Black Americans may be some 140 years from Logan’s “nadir,” but we are ever so close to many of the repressive elements that marked that period. Take for example, the recent presidential election in which we are learning more and more each day the extent to which voter suppression played a key role in the outcome. Much of this can be traced back to 2013 when the Supreme Court eviscerated the Voting Rights Act of 1965, and this decision was not at all unlike what happened with the Black disenfranchisement that occurred in the 1870s.

Even the bewildering Electoral College has precedent in the past and a direct connection to the Black experience when you consider it was utilized as a way to minimize the impact of the vote from the majority whites in the North at the time of the nation’s development and the framing of the Constitution. Rather than allow the northern vote to succeed, the white slaveholders in the South, particularly in Virginia in the 1790s, resorted to the three-fifths designation for their captives as defined by the Constitution, thereby giving them a larger population in the franchise and control of the government. In other words, when it came to the Black population, mainly the captives, the slaveholders wanted their body count to improve their numerical advantage but would have them uncounted when it came to taxation.

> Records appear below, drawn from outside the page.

Relaxed structures: P6/mmm YCo5(11-21) on Pbcn AlTaO4(010)

1 cell of YCo5(11-21) on 2 of AlTaO4(010), with [2-1-1-3] along [10-1]; the film is strained by +4.7% and +3.2% in the plane and −4.3% along its normal. The learned potential PET-MAD placed the film on the substrate, for up to three pairs of terminations. DFT then relaxed up to 6 Å on each side of the interface, with the rest of the substrate held and the rest of the film rigid, and the same atoms of each slab alone.

The interface (16 Al, 30 Co, 64 O, 16 Ta and 6 Y atoms), relaxed in r2SCAN+rVV10:
132
Lattice="4.4625 4.7488 0 -4.4625 4.7488 0 0 0 48" pbc="T T F"
O -1.179 2.503 6.904
O -3.282 4.622 6.903
O 1.18 4.622 6.903
O -1.179 7.251 6.904
Al 0 1.188 7.265
Al 0 5.936 7.265
Ta -2.231 3.562 8.085
Ta 2.231 3.562 8.085
O 0.964 2.085 8.444
O -0.965 5.04 8.445
O 3.498 5.04 8.445
O 0.964 6.834 8.444
O -1.238 2.721 9.823
O -3.224 4.404 9.823
O 1.238 4.404 9.823
O -1.238 7.47 9.823
Ta -0.001 1.187 10.124
Ta -0.001 5.936 10.124
Al -2.232 3.561 11.191
Al 2.231 3.561 11.191
O 1.19 2.018 11.329
O -1.188 5.104 11.331
O 3.275 5.104 11.331
O 1.19 6.766 11.329
O -1.193 2.737 12.609
O -3.27 4.386 12.609
O 1.193 4.386 12.609
O -1.193 7.486 12.609
Al -2.231 5.936 12.696
Al 2.231 5.936 12.696
Ta 0 3.562 13.86
Ta 0 8.31 13.86
O 1.221 1.987 14.074
O -1.221 5.136 14.074
O 3.242 5.136 14.074
O 1.221 6.736 14.074
O -1.01 2.762 15.487
O -3.452 4.362 15.487
O 1.01 4.362 15.487
O -1.01 7.51 15.487
Ta -2.231 5.936 15.701
Ta 2.231 5.936 15.701
Al 0 3.562 16.865
Al 0 8.31 16.865
O 1.039 2.011 16.953
O -1.039 5.112 16.953
O 3.424 5.112 16.953
O 1.039 6.76 16.953
O -1.039 2.737 18.238
O -3.424 4.386 18.238
O 1.039 4.386 18.238
O -1.039 7.486 18.238
Al 0 1.187 18.326
Al 0 5.936 18.326
Ta -2.231 3.562 19.489
Ta 2.231 3.562 19.489
O 1.01 1.987 19.703
O -1.01 5.136 19.703
O 3.452 5.136 19.703
O 1.01 6.736 19.703
O -1.221 2.762 21.117
O -3.242 4.362 21.117
O 1.221 4.362 21.117
O -1.221 7.51 21.117
Ta 0 1.187 21.331
Ta 0 5.936 21.331
Al -2.231 3.562 22.494
Al 2.231 3.562 22.494
O 1.193 2.011 22.582
O -1.193 5.112 22.582
O 3.27 5.112 22.582
O 1.193 6.76 22.582
O -1.194 2.732 23.866
O -3.275 4.383 23.866
O 1.186 4.382 23.859
Al 2.229 5.935 23.95
O -1.194 7.481 23.867
Al -2.235 5.936 23.974
Ta -0.01 3.576 25.102
Ta -0.021 8.335 25.106
O 1.225 2.006 25.348
O -1.236 5.116 25.338
O 3.229 5.11 25.314
O 1.22 6.731 25.315
O -3.49 4.399 26.746
O -0.983 2.698 26.758
O 0.914 4.398 26.761
O -0.931 7.437 26.765
Ta -2.247 5.965 27.006
Ta 2.16 5.972 26.952
Al -0.05 3.546 28.063
Al 0.035 8.327 28.072
O 3.217 4.918 28.154
O 1.173 2.127 28.297
O -1.242 4.967 28.286
O 1.186 6.835 28.287
Co -0.359 4.965 30.141
Co 0.525 2.528 30.234
Co -3.075 4.943 30.159
Co 0.448 7.255 30.249
Y 2.697 4.83 30.297
Co -1.659 3.17 31.159
Co 0.522 3.939 32.135
Co 0.58 8.678 32.118
Co -0.238 1.524 32.197
Y -1.694 6.262 32.234
Co 1.258 6.343 32.251
Co 2.757 4.584 33.221
Y -1.687 2.885 34.212
Co 1.282 2.901 34.183
Co -3.936 5.249 34.172
Co 0.521 5.24 34.179
Co -0.202 7.646 34.159
Co -1.708 5.944 35.198
Co 0.524 1.874 36.193
Co -3.195 4.248 36.193
Co -0.22 4.248 36.193
Y 2.755 4.248 36.193
Co 0.523 6.623 36.193
Co -1.708 2.553 37.187
Co -0.22 0.858 38.181
Co 0.524 3.232 38.181
Y -1.708 5.606 38.181
Co 1.267 5.606 38.181
Co 0.523 7.981 38.181
Co 2.755 3.911 39.176
Y -1.708 2.216 40.17
Co 1.267 2.216 40.17
Co -3.939 4.59 40.17
Co 0.524 4.59 40.17
Co -0.22 6.965 40.17
Co -1.708 5.269 41.164

The strained slab of P6/mmm YCo5(11-21) alone (30 Co and 6 Y atoms), relaxed in r2SCAN+rVV10:
36
Lattice="4.4625 4.7488 0 -4.4625 4.7488 0 0 0 24" pbc="T T F"
Co 0.452 2.521 6.553
Y 2.733 4.732 6.562
Co -3.063 4.974 6.597
Co -0.398 4.975 6.599
Co 0.554 7.269 6.553
Co -1.731 3.171 7.421
Co -0.263 1.462 8.434
Co 1.261 6.209 8.434
Co 0.508 3.879 8.458
Co 0.492 8.629 8.457
Y -1.731 6.226 8.584
Co 2.731 4.535 9.476
Y -1.731 2.834 10.476
Co 1.233 2.879 10.519
Co -3.974 5.22 10.48
Co 0.513 5.219 10.48
Co -0.231 7.627 10.516
Co -1.731 5.914 11.503
Co 0.5 1.844 12.497
Co -3.219 4.218 12.497
Co -0.244 4.218 12.497
Y 2.732 4.218 12.497
Co 0.5 6.593 12.497
Co -1.731 2.523 13.492
Co -0.243 0.828 14.486
Co 0.5 3.202 14.486
Y -1.731 5.576 14.486
Co 1.244 5.576 14.486
Co 0.5 7.951 14.486
Co 2.731 3.881 15.48
Y -1.731 2.186 16.475
Co 1.244 2.186 16.475
Co -3.962 4.56 16.475
Co 0.5 4.56 16.475
Co -0.243 6.934 16.475
Co -1.731 5.239 17.469

The interface (16 Al, 30 Co, 64 O, 16 Ta and 6 Y atoms), relaxed in r2SCAN+rVV10:
132
Lattice="4.4625 4.7488 0 -4.4625 4.7488 0 0 0 48" pbc="T T F"
O -1.179 2.503 7.303
O -3.282 4.622 7.302
O 1.18 4.622 7.302
O -1.179 7.251 7.303
Al 0 1.188 7.664
Al 0 5.936 7.664
Ta -2.231 3.562 8.485
Ta 2.231 3.562 8.485
O 0.964 2.085 8.844
O -0.965 5.04 8.845
O 3.498 5.04 8.845
O 0.964 6.834 8.844
O -1.238 2.721 10.223
O -3.224 4.404 10.223
O 1.238 4.404 10.223
O -1.238 7.47 10.223
Ta -0.001 1.187 10.524
Ta -0.001 5.936 10.524
Al -2.232 3.561 11.591
Al 2.231 3.561 11.591
O 1.19 2.018 11.729
O -1.188 5.104 11.731
O 3.275 5.104 11.731
O 1.19 6.766 11.729
O -1.193 2.737 13.008
O -3.27 4.386 13.008
O 1.193 4.386 13.008
O -1.193 7.486 13.008
Al -2.231 5.936 13.096
Al 2.231 5.936 13.096
Ta 0 3.562 14.259
Ta 0 8.31 14.259
O 1.221 1.987 14.473
O -1.221 5.136 14.473
O 3.242 5.136 14.473
O 1.221 6.736 14.473
O -1.01 2.762 15.887
O -3.452 4.362 15.887
O 1.01 4.362 15.887
O -1.01 7.51 15.887
Ta -2.231 5.936 16.101
Ta 2.231 5.936 16.101
Al 0 3.562 17.265
Al 0 8.31 17.265
O 1.039 2.011 17.352
O -1.039 5.112 17.352
O 3.424 5.112 17.352
O 1.039 6.76 17.352
O -1.039 2.737 18.638
O -3.424 4.386 18.638
O 1.039 4.386 18.638
O -1.039 7.486 18.638
Al 0 1.187 18.725
Al 0 5.936 18.725
Ta -2.231 3.562 19.889
Ta 2.231 3.562 19.889
O 1.01 1.987 20.103
O -1.01 5.136 20.103
O 3.452 5.136 20.103
O 1.01 6.736 20.103
O -1.221 2.762 21.516
O -3.242 4.362 21.516
O 1.221 4.362 21.516
O -1.221 7.51 21.516
Ta 0 1.187 21.73
Ta 0 5.936 21.73
Al -2.231 3.562 22.894
Al 2.231 3.562 22.894
O 1.193 2.011 22.982
O -1.193 5.112 22.982
O 3.27 5.112 22.982
O 1.193 6.76 22.982
O -1.187 2.74 24.283
O -3.271 4.391 24.263
O 1.182 4.379 24.281
Al -2.232 5.94 24.339
O -1.188 7.486 24.258
Al 2.233 5.927 24.384
Ta -0.009 3.56 25.535
Ta 0.03 8.271 25.503
O 1.234 2.011 25.715
O -1.227 5.135 25.717
O 1.232 6.746 25.736
O 3.218 5.101 25.753
O -3.514 4.436 27.127
O -0.933 2.686 27.172
O 0.902 4.432 27.23
O -0.924 7.443 27.172
Ta -2.226 5.944 27.322
Ta 2.287 5.849 27.439
Al 0.053 8.304 28.478
O 1.272 2.205 28.63
Al -0.037 3.517 28.552
O 1.255 6.927 28.613
O 3.286 4.92 28.713
O -1.322 4.982 28.697
Co -2.278 3.534 30.021
Y -2.424 6.313 30.637
Co -0.285 9.052 30.837
Co 0.549 6.79 30.906
Co -0.924 1.96 31.005
Co -0.178 4.263 30.971
Co 1.964 4.968 31.825
Co 0.613 3.147 32.761
Co -0.99 7.981 32.773
Co -0.19 0.829 32.866
Y -2.437 3.274 32.903
Co -0.201 5.677 32.877
Co -2.388 6.296 33.825
Co -0.153 2.271 34.837
Y 2.057 4.6 34.826
Co -3.876 4.693 34.91
Co -0.902 4.689 34.916
Co -0.152 7.051 34.862
Co -2.371 2.964 35.877
Co -0.883 1.268 36.872
Co -0.14 3.643 36.872
Y -2.371 6.017 36.872
Co 0.604 6.017 36.872
Co -0.14 8.392 36.872
Co 2.092 4.322 37.866
Co -0.14 0.252 38.861
Y -2.371 2.626 38.861
Co 0.604 2.626 38.861
Co -0.14 5.001 38.861
Co -0.883 7.375 38.861
Co -2.371 5.68 39.855
Co -0.14 1.61 40.849
Co -0.883 3.984 40.849
Y 2.092 3.984 40.849
Co -0.14 6.359 40.849
Co 0.604 8.733 40.849

The strained slab of P6/mmm YCo5(11-21) alone (30 Co and 6 Y atoms), relaxed in r2SCAN+rVV10:
36
Lattice="4.4625 4.7488 0 -4.4625 4.7488 0 0 0 24" pbc="T T F"
Co -2.352 3.727 6.684
Co -1.002 2.005 7.547
Y -2.353 6.74 7.48
Co 0.759 6.754 7.547
Co -0.229 4.408 7.557
Co -0.013 9.157 7.557
Co 2.11 4.988 8.38
Co 0.671 3.364 9.44
Co -0.913 8.113 9.44
Co -0.115 1.016 9.476
Y -2.352 3.4 9.507
Co -0.128 5.765 9.476
Co -2.352 6.439 10.479
Co -0.125 2.354 11.471
Y 2.11 4.723 11.461
Co -3.851 4.765 11.505
Co -0.853 4.765 11.505
Co -0.117 7.103 11.471
Co -2.352 3.052 12.497
Co -0.865 1.357 13.492
Co -0.121 3.731 13.492
Y -2.352 6.106 13.492
Co 0.623 6.106 13.492
Co -0.121 8.48 13.492
Co 2.11 4.41 14.486
Co -0.121 0.34 15.48
Y -2.352 2.715 15.48
Co 0.623 2.715 15.48
Co -0.121 5.089 15.48
Co -0.865 7.463 15.48
Co -2.352 5.768 16.475
Co -0.121 1.698 17.469
Co -0.865 4.073 17.469
Y 2.11 4.073 17.469
Co -0.121 6.447 17.469
Co 0.623 8.822 17.469

Relaxed structures from a DFT study of the gas-phase oxidative addition Ru(cymene) + H2O → RuH(cymene)(OH); cymene: p-cymene

They can include metastable forms and fragments. Learned potentials proposed many of the starting structures.

A free molecule (10 C, 16 H, 1 O and 1 Ru atoms, singlet), relaxed in ωB97X-D3(BJ):
28
pbc="F F F"
Ru 0.21 1.419 0.645
C 2.871 2.163 -1.213
H 3.509 1.744 -2.009
H 3.512 2.453 -0.369
H 2.387 3.071 -1.601
C 1.841 1.155 -0.782
C 0.561 1.098 -1.411
H 0.333 1.817 -2.202
C -0.418 0.101 -1.073
H -1.375 0.101 -1.595
C -0.225 -0.713 0.045
C -1.286 -1.654 0.58
H -1.127 -1.7 1.671
C -1.072 -3.062 0.008
H -1.792 -3.773 0.444
H -1.212 -3.061 -1.085
H -0.056 -3.434 0.217
C -2.709 -1.145 0.344
H -2.816 -0.11 0.705
H -2.979 -1.177 -0.724
H -3.431 -1.782 0.879
C 1 -0.535 0.788
H 1.135 -1.084 1.722
C 2.052 0.305 0.327
H 2.96 0.404 0.922
H 0.941 2.625 1.447
O -1.466 2.004 1.375
H -1.348 2.771 1.946

The reactants' complex (10 C, 16 H, 1 O and 1 Ru atoms, triplet), relaxed in ωB97X-D3(BJ):
28
pbc="F F F"
Ru -1.05 1.175 0.383
C -0.698 2.932 -2.451
H -1.775 2.973 -2.673
H -0.42 3.865 -1.939
H -0.154 2.897 -3.411
C -0.368 1.731 -1.602
C -1.12 0.52 -1.719
H -1.963 0.473 -2.414
C -0.77 -0.627 -0.95
H -1.36 -1.542 -1.049
C 0.315 -0.594 -0.029
C 0.667 -1.83 0.782
H -0.195 -2.516 0.701
C 0.878 -1.526 2.269
H 1.036 -2.457 2.838
H 1.763 -0.89 2.428
H 0.01 -0.997 2.693
C 1.888 -2.54 0.181
H 1.718 -2.789 -0.878
H 2.114 -3.472 0.724
H 2.777 -1.891 0.233
C 1.068 0.611 0.09
H 1.909 0.666 0.785
C 0.735 1.757 -0.693
H 1.322 2.672 -0.587
O -2.415 0.597 2.156
H -3.229 1.115 2.156
H -2.685 -0.312 1.978
Relaxed structures: Co3Ge4

In Co3Ge4, a fraction x of the Ge atoms was replaced by Si. Every composition used one cell of 7 atoms with 4 of these sites, and the atoms and the lattice relaxed.

Co3Ge4 (C2/m), relaxed in r2SCAN (our DFT code):
{"group": "C2/m", "cell": {"a": 11.238, "b": 3.681, "c": 4.773, "beta": 101.71}, "sites": [["Co", "2a", 0, 0, 0], ["Co", "4i", 0.206, 0, 0.3345], ["Ge", "4i", 0.0643, 0.5, 0.3138], ["Ge", "4i", 0.1797, 0, 0.8229]]}

Co3Ge4 (C2/m), relaxed in PBEsol (our DFT code):
{"group": "C2/m", "cell": {"a": 11.205, "b": 3.662, "c": 4.76, "beta": 101.82}, "sites": [["Co", "2a", 0, 0, 0], ["Co", "4i", 0.2061, 0, 0.3327], ["Ge", "4i", 0.0648, 0.5, 0.3132], ["Ge", "4i", 0.1781, 0, 0.8192]]}

Co3Ge4 (C2/m), relaxed in SG4 (VASP):
{"group": "C2/m", "cell": {"a": 11.168, "b": 3.667, "c": 4.761, "beta": 102.62}, "sites": [["Co", "2a", 0, 0, 0], ["Co", "4i", 0.2083, 0, 0.3332], ["Ge", "4i", 0.0657, 0.5, 0.3153], ["Ge", "4i", 0.177, 0, 0.8187]]}

Co3Ge4 (C2/m), relaxed in HSE06 (our DFT code):
{"group": "C2/m", "cell": {"a": 11.173, "b": 3.653, "c": 4.77, "beta": 101.71}, "sites": [["Co", "2a", 0, 0, 0], ["Co", "4i", 0.2074, 0, 0.3345], ["Ge", "4i", 0.0648, 0.5, 0.3126], ["Ge", "4i", 0.1795, 0, 0.8237]]}

Co3SiGe3 (Cm), relaxed in PBEsol (our DFT code):
{"group": "Cm", "cell": {"a": 11.05, "b": 3.663, "c": 4.703, "beta": 102.34}, "sites": [["Co", "2a", 0.2134, 0, 0.3289], ["Co", "2a", 0.2913, 0.5, 0.6675], ["Co", "2a", 0.497, 0.5, 0.0069], ["Ge", "2a", 0.0671, 0.5, 0.3159], ["Ge", "2a", 0.1789, 0, 0.8213], ["Ge", "2a", 0.4332, 0, 0.6829], ["Si", "2a", 0.319, 0.5, 0.1766]]}

Co3SiGe3 (Cm), relaxed in SG4 (VASP):
{"group": "Cm", "cell": {"a": 11.034, "b": 3.661, "c": 4.704, "beta": 102.89}, "sites": [["Co", "2a", 0.2148, 0, 0.3291], ["Co", "2a", 0.2899, 0.5, 0.6676], ["Co", "2a", 0.4971, 0.5, 0.0069], ["Ge", "2a", 0.0676, 0.5, 0.3172], ["Ge", "2a", 0.1779, 0, 0.8206], ["Ge", "2a", 0.4328, 0, 0.6815], ["Si", "2a", 0.3198, 0.5, 0.1771]]}

Co3SiGe3 (Cm), relaxed in HSE06 (our DFT code):
{"group": "Cm", "cell": {"a": 10.983, "b": 3.644, "c": 4.745, "beta": 102.84}, "sites": [["Co", "2a", 0.2171, 0, 0.3291], ["Co", "2a", 0.2878, 0.5, 0.6687], ["Co", "2a", 0.4973, 0.5, 0.0067], ["Ge", "2a", 0.0672, 0.5, 0.3164], ["Ge", "2a", 0.18, 0, 0.8263], ["Ge", "2a", 0.4329, 0, 0.6831], ["Si", "2a", 0.3176, 0.5, 0.1698]]}

Co3Si2Ge2 (Cm), relaxed in PBEsol (our DFT code):
{"group": "Cm", "cell": {"a": 10.999, "b": 3.604, "c": 4.678, "beta": 102.23}, "sites": [["Co", "2a", 0.0025, 0, 0.9819], ["Co", "2a", 0.2079, 0, 0.333], ["Co", "2a", 0.2922, 0.5, 0.6722], ["Ge", "2a", 0.0626, 0.5, 0.3231], ["Ge", "2a", 0.3231, 0.5, 0.1814], ["Si", "2a", 0.1816, 0, 0.8216], ["Si", "2a", 0.4302, 0, 0.6868]]}

Co3Si2Ge2 (Cm), relaxed in SG4 (VASP):
{"group": "Cm", "cell": {"a": 10.98, "b": 3.603, "c": 4.677, "beta": 102.87}, "sites": [["Co", "2a", 0.2096, 0, 0.3279], ["Co", "2a", 0.2904, 0.5, 0.6672], ["Co", "2a", 0.4977, 0.5, 0.0182], ["Ge", "2a", 0.1756, 0, 0.8175], ["Ge", "2a", 0.4367, 0, 0.675], ["Si", "2a", 0.0707, 0.5, 0.3152], ["Si", "2a", 0.3193, 0.5, 0.1789]]}

Co3Si2Ge2 (Cm), relaxed in HSE06 (our DFT code):
{"group": "Cm", "cell": {"a": 10.991, "b": 3.578, "c": 4.684, "beta": 101.5}, "sites": [["Co", "2a", 0.0026, 0, 0.9838], ["Co", "2a", 0.2071, 0, 0.3313], ["Co", "2a", 0.2921, 0.5, 0.6688], ["Ge", "2a", 0.0626, 0.5, 0.3249], ["Ge", "2a", 0.3211, 0.5, 0.175], ["Si", "2a", 0.1837, 0, 0.8256], ["Si", "2a", 0.4308, 0, 0.6906]]}

Co3Si3Ge (Cm), relaxed in PBEsol (our DFT code):
{"group": "Cm", "cell": {"a": 10.867, "b": 3.595, "c": 4.625, "beta": 102.85}, "sites": [["Co", "2a", 0.0002, 0, 0.0117], ["Co", "2a", 0.2107, 0, 0.3266], ["Co", "2a", 0.2848, 0.5, 0.6715], ["Ge", "2a", 0.4353, 0, 0.6738], ["Si", "2a", 0.0723, 0.5, 0.3188], ["Si", "2a", 0.1799, 0, 0.8237], ["Si", "2a", 0.3168, 0.5, 0.1739]]}

Co3Si3Ge (Cm), relaxed in SG4 (VASP):
{"group": "Cm", "cell": {"a": 10.859, "b": 3.59, "c": 4.625, "beta": 103.21}, "sites": [["Co", "2a", 0.0002, 0, 0.0117], ["Co", "2a", 0.2115, 0, 0.3267], ["Co", "2a", 0.2841, 0.5, 0.6717], ["Ge", "2a", 0.4352, 0, 0.6731], ["Si", "2a", 0.0726, 0.5, 0.3195], ["Si", "2a", 0.1789, 0, 0.8227], ["Si", "2a", 0.3175, 0.5, 0.1747]]}

Co3Si3Ge (Cm), relaxed in HSE06 (our DFT code):
{"group": "Cm", "cell": {"a": 10.821, "b": 3.544, "c": 4.692, "beta": 103.3}, "sites": [["Co", "2a", 0.0001, 0, 0.0095], ["Co", "2a", 0.2148, 0, 0.3266], ["Co", "2a", 0.2812, 0.5, 0.6755], ["Ge", "2a", 0.4345, 0, 0.6699], ["Si", "2a", 0.0729, 0.5, 0.3179], ["Si", "2a", 0.181, 0, 0.8332], ["Si", "2a", 0.3156, 0.5, 0.1675]]}

Co3Si4 (C2/m), unstable to distortion according to a learned potential, relaxed in r2SCAN (our DFT code):
{"group": "C2/m", "cell": {"a": 10.804, "b": 3.563, "c": 4.606, "beta": 103.24}, "sites": [["Co", "2a", 0, 0, 0], ["Co", "4i", 0.2116, 0, 0.328], ["Si", "4i", 0.0683, 0.5, 0.3267], ["Si", "4i", 0.1817, 0, 0.8249]]}

Co3Si4 (C2/m), unstable to distortion according to a learned potential, relaxed in PBEsol (our DFT code):
{"group": "C2/m", "cell": {"a": 10.799, "b": 3.545, "c": 4.597, "beta": 103.17}, "sites": [["Co", "2a", 0, 0, 0], ["Co", "4i", 0.2112, 0, 0.3272], ["Si", "4i", 0.0681, 0.5, 0.325], ["Si", "4i", 0.1796, 0, 0.8212]]}

Co3Si4 (C2/m), unstable to distortion according to a learned potential, relaxed in SG4 (VASP):
{"group": "C2/m", "cell": {"a": 10.792, "b": 3.539, "c": 4.596, "beta": 103.61}, "sites": [["Co", "2a", 0, 0, 0], ["Co", "4i", 0.2121, 0, 0.327], ["Si", "4i", 0.0685, 0.5, 0.3261], ["Si", "4i", 0.1785, 0, 0.8201]]}

Co3Si4 (C2/m), unstable to distortion according to a learned potential, relaxed in HSE06 (our DFT code):
{"group": "C2/m", "cell": {"a": 10.755, "b": 3.509, "c": 4.625, "beta": 102.72}, "sites": [["Co", "2a", 0, 0, 0], ["Co", "4i", 0.2125, 0, 0.3271], ["Si", "4i", 0.0682, 0.5, 0.3247], ["Si", "4i", 0.182, 0, 0.8284]]}

Relaxed structures from a DFT study of Sb(SiMe3)3 adsorbed on hydroxylated α-Al2O3(0001), with 15.3 bridging OH per nm²

They can include metastable forms and reference structures, such as a clean host or a free molecule. Learned potentials proposed many of the starting structures, and made any amorphous part.

The free adsorbate (C9H27SbSi3), relaxed in r2SCAN+rVV10:
40
C9H27SbSi3
Sb 0.317 1.348 0.626
C 3.121 -0.883 1.207
Si 2.237 -0.123 -0.264
C 3.427 1.013 -1.166
C 1.729 -1.495 -1.441
H 3.433 -0.118 1.92
H 4.015 -1.418 0.874
H 2.487 -1.595 1.739
H 2.947 1.5 -2.018
H 4.284 0.447 -1.543
H 3.802 1.796 -0.505
H 1.281 -1.1 -2.354
H 1.016 -2.184 -0.987
H 2.615 -2.07 -1.73
C -0.104 -0.428 3.734
Si -0.882 -0.452 2.027
C -0.778 -2.203 1.359
C -2.689 0.033 2.177
H -0.595 -1.154 4.388
H 0.958 -0.678 3.694
H -0.194 0.558 4.195
H -1.194 -2.286 0.354
H 0.252 -2.563 1.327
H -1.342 -2.874 2.014
H -3.205 -0.643 2.865
H -2.797 1.049 2.561
H -3.204 -0.017 1.216
C -2.615 2.435 -1.167
Si -1.199 1.238 -1.454
C -0.203 1.821 -2.935
C -1.925 -0.45 -1.841
H -2.247 3.448 -0.999
H -3.28 2.455 -2.036
H -3.209 2.15 -0.297
H -0.848 1.903 -3.815
H 0.242 2.801 -2.752
H 0.605 1.129 -3.179
H -2.525 -0.385 -2.755
H -2.581 -0.8 -1.042
H -1.154 -1.204 -1.999

A slab (Al49C9H48O84SbSi3), relaxed in r2SCAN+rVV10 with the first 35 atoms held:
194
Lattice="12.5758 0 0 -6.2879 10.891 0 0 0 31" pbc="T T F"
Al 0.001 0 5
Al 8.085 1.556 5
Al 3.594 3.112 5
Al -0.897 4.668 5
Al 7.187 6.224 5
Al 2.696 7.78 5
Al -1.796 9.335 5
O 11.002 0.59 5.137
O 1.299 1.069 5.137
O 3.871 1.453 5.137
O 6.511 2.146 5.137
O 9.383 2.625 5.137
O -0.621 3.009 5.137
O 2.019 3.702 5.137
O 4.892 4.181 5.137
O 7.464 4.565 5.137
O -2.472 5.258 5.137
O 0.401 5.737 5.137
O 2.972 6.121 5.137
O 5.612 6.814 5.137
O -4.091 7.293 5.137
O -1.519 7.677 5.137
O 1.121 8.369 5.137
O 3.994 8.848 5.137
O 6.565 9.233 5.137
O -3.37 9.925 5.137
O -0.498 10.404 5.137
O 2.074 10.789 5.137
Al 5.391 1.038 6.002
Al 0.899 2.594 6.002
Al 8.984 4.149 6.002
Al 4.492 5.705 6.002
Al 0.001 7.261 6.002
Al -4.49 8.817 6.002
Al 3.594 10.373 6.002
Al 2.694 0.521 6.281
Al 10.781 2.075 6.282
Al 6.289 3.63 6.281
Al 1.797 5.187 6.282
Al -2.694 6.742 6.28
Al 5.39 8.299 6.281
Al 0.9 9.854 6.281
O 4.276 0.068 7.278
O 6.791 0.559 7.277
O 9.601 0.931 7.28
O -0.217 1.623 7.281
O 2.298 2.117 7.278
O 5.108 2.49 7.279
O 7.87 3.174 7.281
O 10.382 3.671 7.278
O 0.615 4.047 7.279
O 3.378 4.733 7.282
O 5.89 5.225 7.277
O 8.698 5.599 7.277
O -1.116 6.291 7.282
O 1.398 6.783 7.28
O 4.207 7.156 7.28
O 6.968 7.844 7.278
O -3.094 8.339 7.278
O -0.285 8.712 7.279
O 2.479 9.399 7.282
O 4.995 9.893 7.281
O -4.777 10.267 7.28
Al 7.186 6.222 8.143
Al -1.798 9.338 8.144
Al 0.002 0.003 8.159
Al 8.091 1.55 8.151
Al 3.594 3.11 8.155
Al -0.897 4.666 8.153
Al 2.696 7.777 8.151
Al 5.39 1.04 8.608
Al 0.896 2.599 8.615
Al 8.983 4.143 8.61
Al 4.484 5.702 8.611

Donald Trump’s victory has also spurred the rise of reactionary, right-wing formations that, in many respects, resemble the hate groups that made Black life so perilous in the past. A recent convocation of the so-called alt-right, which is no less a euphemism for white supremacy than Trump’s slogan “Make America Great Again” was a call for white nationalism. What we are witnessing is a racist resurgence that portends devastating days ahead for Black Americans and other minorities. One look at Trump’s proposed cabinet, the surrogates who are ready carry out his ominous proposals, is enough to make us tremble at the thought.

We have learned, too, that the Ku Klux Klan is planning a major march in North Carolina Dec. 3, and nothing can be more alarming than to have them boldly on the streets in sheets as they were in the post-Reconstruction days—and nights. One great commentator on the times remarked that history repeats itself—“first time as tragedy, the second time as farce.”

Well, Trump and his minions are not a farce. They are the tragedy on the horizon and it’s good to see that some of our citizens have taken to the streets, more than serious about challenging some of his draconian plans. Trump has not even been sworn in, but already the police use of a water cannon against protesters at the Dakota Pipeline in freezing temperatures is a brutal harbinger.

OK, as we’ve said before, past is prologue, and if the repressive measures are again on the agenda those forces of racism, retrenchment and reaction must be met with the civil disobedience, the marches and demonstrations that at least temporarily halted that resurgence, giving us time to assemble the ideas and citizenry to counter in the long run those who want to turn back the clock, flip the calendar and “Make America White Again!”